While we are normally hesitant to allow any interference with communications between prison inmates and the courts, we have no hesitancy in this case, in agreeing with the district court that appellant "had not been punished for filing necessary legal papers." Forfeiture of good time credit is expressly permitted by statute, 18 U.S.C. § 4165,2 and the decision of prison officials to cancel it is conclusive, in the absence of a showing that the officials acted arbitrarily, capriciously or fraudulently. See Smoake v. Willingham, 359 F.2d 386 (10th Cir. 1966); Roberts v. Pegelow, 313 F.2d 548 (4th Cir. 1963); Berndt v. Looney, 114 F. Supp. 21 (W.D. Ark. 1953). We are likewise convinced that there was a factual basis for the charge of unauthorized use of a typewriter. No abuse of discretion sufficient to justify intervention of a federal court has been shown in this case.
In a supplemental petition the appellant complained that prison officials refused to mail a letter and a copy of a brief he wrote, to the editor of a newspaper. The letter allegedly was destroyed and the brief was returned to the appellant. As the district court held, such letters are not "legal correspondence" but are subject to the prison regulations which govern mailing lists, approved correspondents, and other such matters. See Schack v. Wainwright, 391 F.2d 608 (5th Cir. 1968) cert. denied, 392 U.S. 915, 88 S. Ct. 2078, 20 L. Ed. 2d 1375, and cases there cited.
The judgment of the district court is affirmed.
 Rule 18, 5th Cir. See Isbell Enterprises, Inc. v. Citizens Casualty Co. of New York et al., 5th Cir. 1970, 431 F.2d 409, Part I
The record shows that the appellant has been transferred to a federal prison in Illinois; he does not contend that he is still in solitary confinement
The statute provides:
If during the term of imprisonment a prisoner commits any offense or violates the rules of the institution, all or any part of his earned good time may be forfeited.

============

Description of the task:
Check each statement against the court opinion on the forfeiture of good time credit. For each one, reply yes or no according to whether it agrees with the opinion, and quote the opinion's deciding words exactly.
1. The brief that the appellant wrote was returned to the newspaper's editor.
2. The appellant has been transferred to a federal prison in Illinois.
3. The judgment of the district court is reversed.

Supplied data:
============

Calculated properties

DFT-r2SCAN predicts that monoclinic Y2Zr2O7 (C2/m, no. 12) has an elastic constant C44 of 12.6 GPa, an elastic constant C55 of 47.6 GPa, an elastic constant C66 of 39.9 GPa, an elastic constant C15 of -15.8 GPa, an elastic constant C25 of 31.8 GPa and an elastic constant C35 of 4.0 GPa. r2SCAN+U gives monoclinic SrMoF7 (P21, no. 4) an elastic constant C11 of 78.2 GPa, an elastic constant C12 of 46.4 GPa, an elastic constant C13 of 43.4 GPa, an elastic constant C22 of 108 GPa, an elastic constant C23 of 37.7 GPa and an elastic constant C33 of 101 GPa. DFT-r2SCAN gives orthorhombic CaLaPt10 (Pmmm, no. 47) an elastic constant C44 of 68.1 GPa, an elastic constant C55 of 75.4 GPa and an elastic constant C66 of 76.1 GPa. DFT-r2SCAN gives monoclinic V5W2Mo5 (C2/m, no. 12) an elastic constant C46 of 1.1 GPa. DFT-r2SCAN gives monoclinic RhPt3Sb4 (P2/m, no. 10) an elastic constant C46 of 0.7 GPa. DFT-r2SCAN predicts that monoclinic La4Sn2O (P21/m, no. 11) has an elastic constant C46 of 0.2 GPa. DFT-r2SCAN gives monoclinic NaNdP4O12 (P21/c, no. 14) an elastic constant C44 of 24.8 GPa, an elastic constant C55 of 30.2 GPa, an elastic constant C66 of 41.4 GPa, an elastic constant C15 of 2.0 GPa, an elastic constant C25 of -0.1 GPa and an elastic constant C35 of 4.0 GPa. DFT-r2SCAN gives triclinic CuV2O6 (P-1, no. 2) an elastic constant C45 of -2.5 GPa, an elastic constant C46 of -5.6 GPa and an elastic constant C56 of -0.6 GPa. r2SCAN+rVV10 gives C14H14Mn2N2O16P2 (P-1) an elastic constant C11 of 60.4 GPa, an elastic constant C12 of 30.0 GPa, an elastic constant C13 of 36.6 GPa, an elastic constant C22 of 61.0 GPa, an elastic constant C23 of 19.7 GPa and an elastic constant C33 of 74.8 GPa. r2SCAN+rVV10 gives cubic K2PtBr6 (Fm-3m) an elastic constant C11 of 28.7 GPa, an elastic constant C12 of 15.6 GPa and an elastic constant C44 of 12.6 GPa. When K2PtBr6 (Fm-3m) is measured, the C11 is 21.6 GPa (Brillouin scattering / ultrasonics), the C12 is 12 GPa (Brillouin scattering / ultrasonics) and the C44 is 8.5 GPa (Brillouin scattering / ultrasonics). DFT-r2SCAN predicts that Mn2Pd6Sb (C2/m) has an elastic constant C11 of 204 GPa, an elastic constant C12 of 127 GPa, an elastic constant C13 of 108 GPa, an elastic constant C22 of 185 GPa, an elastic constant C23 of 119 GPa and an elastic constant C33 of 223 GPa. DFT-r2SCAN gives tetragonal RuPd4 (I4/m, no. 87) an elastic constant C16 of -31.7 GPa. DFT-r2SCAN gives tetragonal La4Ag3 (I4/mmm, no. 139) an elastic constant C11 of 55.8 GPa, an elastic constant C12 of 22.5 GPa, an elastic constant C13 of 31.3 GPa, an elastic constant C33 of 51.1 GPa, an elastic constant C44 of 21.7 GPa and an elastic constant C66 of 23.8 GPa. r2SCAN+rVV10 predicts that Ge5Te6 (C2/m) has an elastic constant C11 of 73.2 GPa, an elastic constant C12 of 30.0 GPa, an elastic constant C13 of 39.3 GPa, an elastic constant C22 of 61.1 GPa, an elastic constant C23 of 30.5 GPa and an elastic constant C33 of 64.9 GPa. DFT-r2SCAN gives SrLaPd4In2 (P-6m2) an elastic constant C11 of 130 GPa, an elastic constant C12 of 65.6 GPa, an elastic constant C13 of 37.2 GPa, an elastic constant C33 of 73.7 GPa and an elastic constant C44 of 23.6 GPa. r2SCAN+rVV10 gives CsGaSe2-mC64 an elastic constant C46 of 0.0 GPa. DFT-r2SCAN predicts that tetragonal Ca5Mg (P4/mmm, no. 123) has an elastic constant C11 of 35.0 GPa, an elastic constant C12 of 7.7 GPa, an elastic constant C13 of 18.3 GPa, an elastic constant C33 of 21.6 GPa, an elastic constant C44 of 19.6 GPa and an elastic constant C66 of 13.0 GPa. r2SCAN+rVV10 gives orthorhombic Ba2SrSnO (Imma, no. 74) an elastic constant C44 of 37.1 GPa, an elastic constant C55 of 31.1 GPa and an elastic constant C66 of 37.8 GPa. DFT-r2SCAN predicts that tetragonal MgZr3 (P4/mmm, no. 123) has an elastic constant C11 of 136 GPa, an elastic constant C12 of 33.1 GPa, an elastic constant C13 of 61.3 GPa, an elastic constant C33 of 92.4 GPa, an elastic constant C44 of 59.4 GPa and an elastic constant C66 of 20.9 GPa. r2SCAN+U gives β-LiFePO4 an elastic constant C44 of 68.3 GPa, an elastic constant C55 of 50.1 GPa and an elastic constant C66 of 45.9 GPa. DFT-r2SCAN gives MgCoNiGa (F-43m) an elastic constant C11 of 185 GPa, an elastic constant C12 of 98.3 GPa and an elastic constant C44 of 105 GPa. r2SCAN+rVV10 predicts that orthorhombic MgCdTe2 (Pmn21, no. 31) has an elastic constant C11 of 58.8 GPa, an elastic constant C12 of 33.7 GPa, an elastic constant C13 of 28.3 GPa, an elastic constant C22 of 57.4 GPa, an elastic constant C23 of 27.5 GPa and an elastic constant C33 of 67.6 GPa. DFT-r2SCAN predicts that tetragonal MgRh4Ge6 (I-42m, no. 121) has an elastic constant C11 of 249 GPa, an elastic constant C12 of 88.7 GPa, an elastic constant C13 of 90.1 GPa, an elastic constant C33 of 261 GPa, an elastic constant C44 of 71.9 GPa and an elastic constant C66 of 43.9 GPa. r2SCAN+U predicts that rhombohedral GdNiO3 (R-3c, no. 167) has an elastic constant C11 of 292 GPa, an elastic constant C12 of 168 GPa, an elastic constant C13 of 122 GPa, an elastic constant C33 of 287 GPa, an elastic constant C44 of 88.8 GPa and an elastic constant C14 of -7.3 GPa. DFT-r2SCAN gives tetragonal K3NiO2 (P42/mnm, no. 136) an elastic constant C11 of 68.6 GPa, an elastic constant C12 of 41.7 GPa, an elastic constant C13 of 19.1 GPa, an elastic constant C33 of 37.4 GPa, an elastic constant C44 of 8.8 GPa and an elastic constant C66 of 33.8 GPa. DFT-r2SCAN gives monoclinic Rh2Ga9 (Pc, no. 7) an elastic constant C46 of -8.3 GPa. DFT-r2SCAN predicts that monoclinic TiV2Se4 (C2/m, no. 12) has an elastic constant C44 of 54.9 GPa, an elastic constant C55 of 47.8 GPa, an elastic constant C66 of 48.7 GPa, an elastic constant C15 of -10.5 GPa, an elastic constant C25 of 17.2 GPa and an elastic constant C35 of 21.7 GPa. r2SCAN+rVV10 predicts that triclinic C8H10Br3Cu2NO2 (P-1, no. 2) has an elastic constant C45 of -0.5 GPa, an elastic constant C46 of 0.4 GPa and an elastic constant C56 of 4.5 GPa. DFT-r2SCAN gives cubic Sc2RuIr (Fm-3m, no. 225) an elastic constant C11 of 293 GPa, an elastic constant C12 of 105 GPa and an elastic constant C44 of 70.1 GPa. r2SCAN+U gives Mn3(P2O7)2 (P-1) an elastic constant C11 of 120 GPa, an elastic constant C12 of 46.7 GPa, an elastic constant C13 of 39.4 GPa, an elastic constant C22 of 60.1 GPa, an elastic constant C23 of 29.4 GPa and an elastic constant C33 of 103 GPa. DFT-r2SCAN gives cubic V6FeIr (Pm-3, no. 200) an elastic constant C11 of 428 GPa, an elastic constant C12 of 115 GPa and an elastic constant C44 of 91.9 GPa. DFT-r2SCAN predicts that trigonal HfV3C2As2 (P3m1, no. 156) has an elastic constant C11 of 340 GPa, an elastic constant C12 of 115 GPa, an elastic constant C13 of 141 GPa, an elastic constant C33 of 362 GPa, an elastic constant C44 of 173 GPa and an elastic constant C14 of -9.6 GPa.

============

Response to this task:
1. No: "the brief was returned to the appellant"
2. Yes: "the appellant has been transferred to a federal prison in Illinois"
3. No: "The judgment of the district court is affirmed."